Massachusetts Appellate Division, Municipal Court
Jul 20, 1981
1981 Mass. App. Div. 148 (Mass. Dist. Ct. App. 1981)

Opinion

July 20, 1981.

Present: Canavan, Pino, Mulligan, JJ.

Bank and Banking, Disbursement of funds; Liability. Bills and Notes, Negotiable instrument; Definition of "holder in due course." Practice, Civil, Motion to dismiss; Report.

Report of court's action on defendants' motions to dismiss. Action heard by Glynn, J.

Charles Wilkins for the plaintiff.

Edward Rainen, Stephen M. Adelson, and Richard Mercer for the defendants.



In this action, the plaintiff, Ralph Dimonda, seeks to recover money which he says the defendant, Freedom Federal Savings and Loan Association ("Freedom") and the defendant, First National Bank of Boston ("First") owe him under the theory of money had and received, and under the provisions of the Uniform Commercial Code.

The plaintiff was a depositor with Freedom. He withdrew from his account the sum of $2,500.00. This withdrawal was evidenced by a cashier's check drawn by Freedom upon the First. At the request of the plaintiff, the check was made payable to one Spallieri Francesco, an Italian national who has been in Italy continually.

The plaintiff entrusted the check to John Grasso, an employee of Stabile Co. Travel Agency ("Stabile"), with instructions to mail the check to Spallieri in Italy. Grasso forged Spallieri's endorsement and cashed the check at the First.

Eventually, the plaintiff brought suit against Freedom, First, Grasso, and Stabile.

Freedom and First filed Motions to Dismiss. After hearing, the motion of Freedom was allowed and that of the First was denied. The court's action on both these motions is the subject of the report requested by DiMonda and the First.

### TASK LIST
- a) According to the court opinion on the cashier's check, how much money did the plaintiff withdraw from his account with Freedom?
- b) Decide for each statement whether it agrees with the court opinion, replying yes or no and quoting the words that settle it: (i) Charles Wilkins appeared for the defendants. (ii) John Grasso was told to mail the check to Spallieri in Italy. (iii) The motion to dismiss filed by First was allowed.

### INPUT DATA
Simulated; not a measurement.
{"formula": "CsNaTcI6", "space_group": "P312", "property": "relaxed structure and formation energy", "method": {"name": "r²SCAN+rVV10", "program": "our DFT code"}, "notes": ["A learned potential took the relaxation's first steps, and DFT finished it. No distortion of lower symmetry was looked for, except any that an order of spins or orbitals brings, so the crystal may be unstable against one.", "The values with spin–orbit coupling rest on a further run, with no atom moved and the spins started along c. All the others leave it out. In our tests on six compounds, our DFT code and VASP differed by 0.01 eV per atom on average in the coupling's effect on the formation energy.", "The hull is built from a list of measured and predicted phases of these elements, in the same method. Most of those were relaxed by a learned potential and then loosely by DFT, which in a few left the potential's cell as it was.", "In our tests the cohesive energies of 22 transition metals missed by 0.4 eV per atom on average, and a compound carries its elements' errors in proportion.", "The density takes Tc's mass number as 98.", "The formation energy is relative to bcc Cs, bcc Na, hcp Tc and solid I₂.", "Our list of phases has no other structure of this formula, so none was compared.", "Technetium has no stable isotope, so this crystal is radioactive.", "Its gap is called direct or indirect in the zone of the magnetic cell, which is twice as large as the crystal's primitive cell and folds its bands.", "Without a U, the gap in r²SCAN+rVV10 of a compound with moments on an open d shell can be several times too narrow.", "With spin–orbit coupling a gap in r²SCAN+rVV10 is usually too narrow, so it needn't be nearer the real one than the gap without.", "r²SCAN+rVV10 can choose the wrong magnetic order, or give one to a crystal that really has none."], "caution": "Some of these results are doubtful; see the notes after them.", "values": {"formation_energy_eV_per_atom": -0.787, "energy_above_hull_meV_per_atom": 101, "cohesive_energy_eV_per_atom": 2.71, "band_gap_eV": 1.47, "gap_is_direct": true, "least_direct_gap_eV": 1.47, "density_g_per_cm3": 4.02, "volume_Å3_per_atom": 46.62, "magnetic_order": "antiferromagnetic", "kind_of_order_is_decided_in_this_method": true, "net_moment_μB_per_formula_unit": 0.0, "formation_energy_with_spin_orbit_eV_per_atom": -0.775, "band_gap_with_spin_orbit_eV": 1.24, "dimensions_of_bonding": 3, "is_polar": false, "nearest_neighbours_Å": {"Tc–I": 2.74, "Na–I": 3.11, "Cs–I": 3.77}, "neighbours": {"Cs": "6 I at 3.77 Å [CsI₆ octahedron, angles 80 to 106°]", "Na": "6 I at 3.11 Å [NaI₆ octahedron, angles 76 to 96°]", "Tc": "6 I at 2.74 Å [TcI₆ octahedron]", "I": "1 Tc at 2.74 Å, 1 Na at 3.11 Å and 1 Cs at 3.77 Å"}, "lowest_mixture_of_other_formulas": [{"formula": "Cs2TcI6", "space_group": "Fm-3m", "share_of_atoms": 0.5, "formation_energy_eV_per_atom": -1.001, "structure_is_from": "the Materials Project"}, {"formula": "TcI4", "space_group": "Pbca", "share_of_atoms": 0.278, "formation_energy_eV_per_atom": -0.215, "structure_is_by_analogy": true}, {"formula": "NaI", "space_group": "Fm-3m", "share_of_atoms": 0.222, "formation_energy_eV_per_atom": -1.472, "structure_is_from": "the Materials Project"}], "energy_above_that_mixture_meV_per_atom": 101}, "structure": {"cell": {"a": 7.645, "c": 8.29}, "sites": [["Cs", "1a", 0, 0, 0], ["Na", "1d", "1/3", "2/3", 0.5], ["Tc", "1f", "2/3", "1/3", 0.5], ["I", "6l", 0.3809, 0.0369, 0.6937]], "relaxed_in": "r²SCAN+rVV10", "before_relaxation": {"source": "a calculated one from the Alexandria database", "space_group": "P312", "cell": {"a": 7.913, "c": 8.358}, "sites": [["Cs", "1a", 0, 0, 0], ["Na", "1d", "1/3", "2/3", 0.5], ["Tc", "1f", "2/3", "1/3", 0.5], ["I", "6l", 0.3915, 0.0429, 0.6922]]}}, "notes_on_the_results": {"notes": ["Through its 6 I, Na shares edges with 3 Tc. Through its 6 I, Tc shares edges with 3 Na. That count leaves out Cs.", "Its band edges weren't searched for again with spin–orbit coupling, so its gap with that may be too wide."], "on_the_method": {"known_error": "On compounds with a large volume per atom in our tests, it missed measured formation enthalpies by 0.06 eV per atom and volumes by 1.7% on average. Its competing phases and elements may have used any of our builds. Put on one zero, their energies agreed within 0.13 meV per atom in nine of ten, but about one magnetic run in fifty ended in another state."}}, "run_times": {"relaxation_and_ground_state": ["The learned potential PET-MAD, first guess at the structure, which DFT may not use (9 atoms): 14 s on 4 vCPUs (Intel Xeon).", "Our DFT code, r²SCAN+rVV10 single point, 5 runs: from 15 s (9 atoms, 3×3×3 k-mesh, light settings) to 32 s (18 atoms, 12 k-points, spin-polarised, light settings) on 4 vCPUs (Intel Xeon), summing to 1.9 min.", "Our DFT code, r²SCAN+rVV10 single point, 2 runs (18 atoms, 12 k-points, spin-polarised, light settings): 10 to 14 s each on 16 vCPUs (Intel Xeon).", "Our DFT code, r²SCAN+rVV10 relaxation, 4 runs (spin-polarised): from 20 s (9 atoms, 5×5×5 k-mesh, 2 steps) to 77 s (18 atoms, 96 k-points, 2 steps) on 16 vCPUs (Intel Xeon), summing to 2.6 min.", "Our DFT code, r²SCAN+rVV10 single point with band energies, 3 runs (18 atoms, spin-polarised): from 23 s (12 k-points, bands at 10 k-points) to 2.9 min (96 k-points, bands at 32 k-points) on 16 vCPUs (Intel Xeon), summing to 6.1 min.", "Our DFT code, r²SCAN+rVV10+SOC single point with band energies (18 atoms, 12 k-points, bands at 10 k-points): 65 s on 16 vCPUs (Intel Xeon).", "Together these used 2.8 vCPU-hours."]}}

### COMPLETED EXERCISE
- a) $2,500.00

- b)
(i) No: "Charles Wilkins for the plaintiff."
(ii) Yes: "with instructions to mail the check to Spallieri in Italy"
(iii) No: "the motion of Freedom was allowed and that of the First was denied"